Dirty feet, and other messy-ness

Why foot washing? The illustration in which Jesus involves his closest friends at their Seder meal is one of messy servitude. You’re likely aware that sandal-shod folk of Jerusalem in that day would have dusty, dirty feet. They wouldn’t have been the kind of dirty those of us living in the US, wearing shoes, walking on pavement would experience; though our barefoot, summertime childhood feet might offer some insight.

Foot washing was a menial task often performed by house servants, slaves. They would have been unable to refuse the work. For a gathering such as the Passover meal the foot washer would have been stationed near the door as guests entered, assisting them with the shedding of their footwear and the grime of the walk there. Clean feet would carry the guests into the home, to recline at the table and participate in the ceremonies of recounting what God did for Israel.

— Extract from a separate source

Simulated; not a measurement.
{"formula": "MgSnP", "space_group": "C2/m", "property": "relaxed structure and formation energy", "method": {"name": "r²SCAN+rVV10", "program": "dft"}, "notes": ["The values with spin–orbit coupling rest on a further run, with no atom moved. All the others leave it out.", "The hull is built from a list of measured and predicted phases of these elements, in the same method. Most of those were relaxed by a learned potential and then loosely by DFT, which in a few left the potential's cell as it was."], "caution": "Some of these results are doubtful; see the notes after them.", "values": {"formation_energy_eV_per_atom": -0.377, "energy_above_hull_meV_per_atom": 96, "cohesive_energy_eV_per_atom": 3.32, "band_gap_eV": 0.0, "states_at_fermi_level_per_eV_per_atom": 0.002, "unenhanced_sommerfeld_coefficient_mJ_per_K2_per_mol_of_atoms": 0.005, "density_g_per_cm3": 3.69, "volume_Å3_per_atom": 26.08, "magnetic_order": "none", "formation_energy_with_spin_orbit_eV_per_atom": -0.376, "band_gap_with_spin_orbit_eV": 0.0, "states_at_fermi_level_with_spin_orbit_per_eV_per_atom": 0.0, "dimensions_of_bonding": 3, "is_polar": false, "nearest_neighbours_Å": {"Sn–P": 2.51, "Mg–P": 2.59}, "neighbours": {"Mg": "4 P (1 at 2.59, 2 at 2.60 and 1 at 2.69 Å) [MgP₄, with angles of 95, 101 and 118°]", "Sn": "1 P at 2.51 Å and 3 Sn (2 at 2.77 and 1 at 2.78 Å)", "P": "1 Sn at 2.51 Å and 4 Mg (1 at 2.59, 2 at 2.60 and 1 at 2.69 Å) [PSnMg₄ trigonal bipyramid]"}, "shortest_distances_of_other_pairs_Å": {"Mg–Mg": 3.37, "Mg–Sn": 3.84}, "lowest_mixture_of_other_formulas": [{"formula": "Mg3P2", "space_group": "Ia-3", "share_of_atoms": 0.417, "formation_energy_eV_per_atom": -0.811, "structure_is_from": "the Materials Project"}, {"formula": "MgSnP2", "space_group": "I-42d", "share_of_atoms": 0.333, "formation_energy_eV_per_atom": -0.405, "structure_is_from": "the Materials Project"}, {"formula": "Sn", "share_of_atoms": 0.25}], "energy_above_that_mixture_meV_per_atom": 96}, "structure": {"cell": {"a": 7.697, "b": 4.456, "c": 9.462, "beta": 105.35}, "sites": [["Mg", "4i", 0.1385, 0, 0.375], ["Sn", "4i", 0.3143, 0, 0.9431], ["P", "4i", 0.2083, 0, 0.6686]], "relaxed_in": "r²SCAN+rVV10", "before_relaxation": {"source": "a calculated one from the Alexandria database", "space_group": "C2/m", "cell": {"a": 7.757, "b": 4.509, "c": 9.532, "beta": 105.45}, "sites": [["Mg", "4i", 0.1541, 0, 0.3747], ["Sn", "4i", 0.3131, 0, 0.9414], ["P", "4i", 0.192, 0, 0.6662]]}}, "notes_on_the_results": {"notes": ["DFT reaches this structure both by itself and after a learned potential has taken the relaxation's first steps. No distortion of lower symmetry was looked for, except any that an order of spins or orbitals brings, so the crystal may be unstable against one.", "The states at the Fermi level are averaged over about 0.1 eV. The mesh of k-points doesn't resolve so few, so they and the Sommerfeld coefficient are only rough.", "Through its 4 P, Mg shares edges with 3 Mg, and corners with 6 Mg (Mg–P–Mg 118°). That count leaves out Sn.", "The formation energy is relative to hcp Mg, grey Sn and black P (measured enthalpies usually start from red P or else from white P, which lies higher).", "Another structure of this formula, one built by analogy with a form of SrSnP, in space group P4/nmm, lies 54 meV per atom above the crystal.", "No moments survive from a start with parallel spins.", "Any gap is under 0.05 eV, as the valence and conduction bands touch or nearly do. They are at most 0.02 eV apart.", "With spin–orbit coupling it has no gap, as the valence and conduction bands touch.", "Its bands, in r²SCAN+rVV10, touch or overlap only slightly, and that functional can close a real gap."], "on_the_method": {"known_error": "On compounds with a large volume per atom in our tests, it missed measured formation enthalpies by 0.06 eV per atom and volumes by 1.7% on average. Its competing phases and elements may have used any of our builds. Put on one zero, their energies agreed within 0.13 meV per atom in nine of ten, but about one magnetic run in fifty ended in another state."}}, "run_times": {"relaxation_and_ground_state": ["The learned potential PET-MAD, first guess at the structure, which DFT may not use (6 atoms): 11 s on 4 vCPUs (Intel Xeon).", "r²SCAN+rVV10 single point, 5 runs (6 atoms): from 5 s (72 k-points, light settings) to 11 s (300 k-points) on 4 vCPUs (AMD EPYC), summing to 42 s.", "r²SCAN+rVV10 relaxation (6 atoms, 144 k-points, 5 steps): 6 s on 16 vCPUs (AMD EPYC).", "r²SCAN+rVV10 relaxation (6 atoms, 64 k-points, 5 steps): 10 s on 4 vCPUs (AMD EPYC).", "r²SCAN+rVV10 single point with band energies, 2 runs (6 atoms, 144 k-points): 8 s (bands at 220 k-points) and 22 s (bands at 1,421 k-points) on 16 vCPUs (AMD EPYC).", "r²SCAN+rVV10 single point with band energies (6 atoms, 144 k-points, bands at 5 k-points): 7 s on 4 vCPUs (AMD EPYC).", "r²SCAN+rVV10 single point with density of states (6 atoms, 144 k-points, 1,152-point k-mesh for the density of states): 9 s on 16 vCPUs (AMD EPYC).", "r²SCAN+rVV10+SOC single point with density of states (6 atoms, 144 k-points, 1,152-point k-mesh for the density of states): 66 s on 16 vCPUs (AMD EPYC).", "r²SCAN+rVV10+SOC single point with band energies, 2 runs (6 atoms, 144 k-points): 9 s (bands at 8 k-points) and 17 s (with a search for the band edges over many further k-points) on 16 vCPUs (AMD EPYC).", "Together these used 41 vCPU-minutes."]}}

According to the bible, Jesus rose from the table when dinner was ended and washed the feet of his friends. They may have been more confused than anything else; their feet were already washed as they came in. This was an object illustration of servanthood; a counter-intuitive display pointing his followers to the balance of their role until his return. As Jesus shed his garment and knelt at their feet, he had one message: Serve people at their most basic, messy point of need – like it’s your job.

After all, that’s what Jesus was about to do for us, right? He was about to serve each and every one of us by taking the dirty, grimy mess of our sin and washing it away with his life. But that, friends, is tomorrow’s story.